A simple change could tone down NC elections, boost turnout
Published June 2, 2022
North Carolinians went to the polls May 17 and voted. But in several high-profile congressional primaries, candidates won with just over 30% of the vote — meaning the vast majority of voters chose someone other than the winner. And the Wake County sheriff race won’t be over for another 10 weeks.
So long as they get 30% of the vote, candidates win primaries in North Carolina outright — even if they’re nowhere near majority support. If nobody wins 30%, the elections go to a second primary, with the top two candidates facing off again on July 26. The winner of that contest wins the primary.
In theory, our second primary elections ensure that party nominees win a majority of the vote.
In practice, second primary elections don’t solve the problem of candidates winning with over 30%, but less than 50%, of the vote. When second primaries do occur, they are another taxpayer expense, burden on election administrators and voters, and most importantly — fewer people vote.
A recent report found for every two people who vote in the primary election, one doesn’t vote in the second primary.
As a longtime executive director of the North Carolina Board of Elections, I believe that every vote makes a difference. True voter participation and choice is a key factor for governance and a strong democracy.
One improvement for North Carolina’s elections could be ranked choice voting (RCV), sometimes known as instant second primary voting. Voters in the Tar Heel State have already used this method of voting, in two municipal elections from 2007-2010 and statewide in 2010.
At the time, state law required that appellate judicial elections be filled using RCV if there was not enough time for a primary. With the 2010 vacancy, we had 88 days to implement the method and no budget to do it. Through creativity and teamwork, we were able to run the election without any written complaints or election protests. It is still the largest statewide RCV election in the U.S. since the 1930s.

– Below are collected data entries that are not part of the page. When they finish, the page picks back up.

Simulation summary

1. Y3Co2Ga (space group P4/mmm), on the lattice of Sc3Co2Ga: HSE03 (remark: without LO-TO splitting) maximum zone-center phonon frequency (no LO-TO splitting) 231 1/cm
2. Cd$_2$MgSeTe$_2$ (space group Imm2): DFT-r2SCAN (remark: without LO-TO splitting) maximum zone-center phonon frequency (no LO-TO splitting) 266 1/cm
3. Ti5Ir (space group Cmmm): DFT-PBEsol (remark: without LO-TO splitting) maximum zone-center phonon frequency (no LO-TO splitting) 269 1/cm
4. Al$_2$CuTa (space group P4/mmm): DFT (LDA) (remark: without LO-TO splitting) maximum zone-center phonon frequency (no LO-TO splitting) 386 1/cm
5. GaH$_2$K (space group Cmcm): DFT-PBEsol (remark: without LO-TO splitting) maximum zone-center phonon frequency (no LO-TO splitting) 1606 1/cm
6. MoNi (space group Pmma), +6.75% shear strain between [001] and [100]: PET-MAD-S 1.6 (machine-learned potential) (remark: without LO-TO splitting) maximum zone-center phonon frequency (no LO-TO splitting) 278 1/cm
7. Na2Fe2OSe2 (space group I4/mmm): DFT-r2SCAN (remark: without LO-TO splitting) maximum zone-center phonon frequency (no LO-TO splitting) 449 1/cm
8. aluminum monoxycarbide (Al$_2$CO) (space group R$\bar{3}$m): PET-OMAD-S+D3(BJ) (machine-learned potential) (remark: without LO-TO splitting) maximum zone-center phonon frequency (no LO-TO splitting) 775 1/cm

With RCV, voters rank candidates in order of preference: 1st, 2nd, 3rd, and so on. If a candidate gets a majority of first-choice votes, they win. If no candidate gets a majority of first-choice votes, the last-place candidate is eliminated. Voters who ranked that candidate first have their votes counted for their second choice. This process continues until one candidate wins a majority.
In addition to fostering majority winners without expensive, low-turnout second primaries, RCV can lead to friendlier campaigns.
When Virginia Republicans used RCV for their nominations last year, one candidate shared kind words about each of his competitors — and asked their supporters to rank him second. Plus, polarizing candidates don’t win with a small percentage of the vote or because of low voter turnout.
RCV also removes the burden of voting in a second election for those serving abroad. Six other Southern states allow military and overseas voters to rank candidates if a race moves to a second primary. These voters’ ballots count for their highest-ranked candidate who advanced.
RCV is no experiment — it’s used by 10 million voters, and there are best practices to build on. Our organization, the Ranked Choice Voting Resource Center, helps election administrators across the country implement RCV through education, training, research and individual jurisdiction assistance.
Of course, RCV is one alternative voting method — but it yields majority winners with a larger mandate to govern and gives voters more choice and voice.
North Carolina should consider whether this simple change could make our elections faster, more cost-effective, and better.
Gary Bartlett is executive director of the Ranked Choice Voting Resource Center and former director of the NC Board of Elections, 1993-2013. He lives in Goldsboro.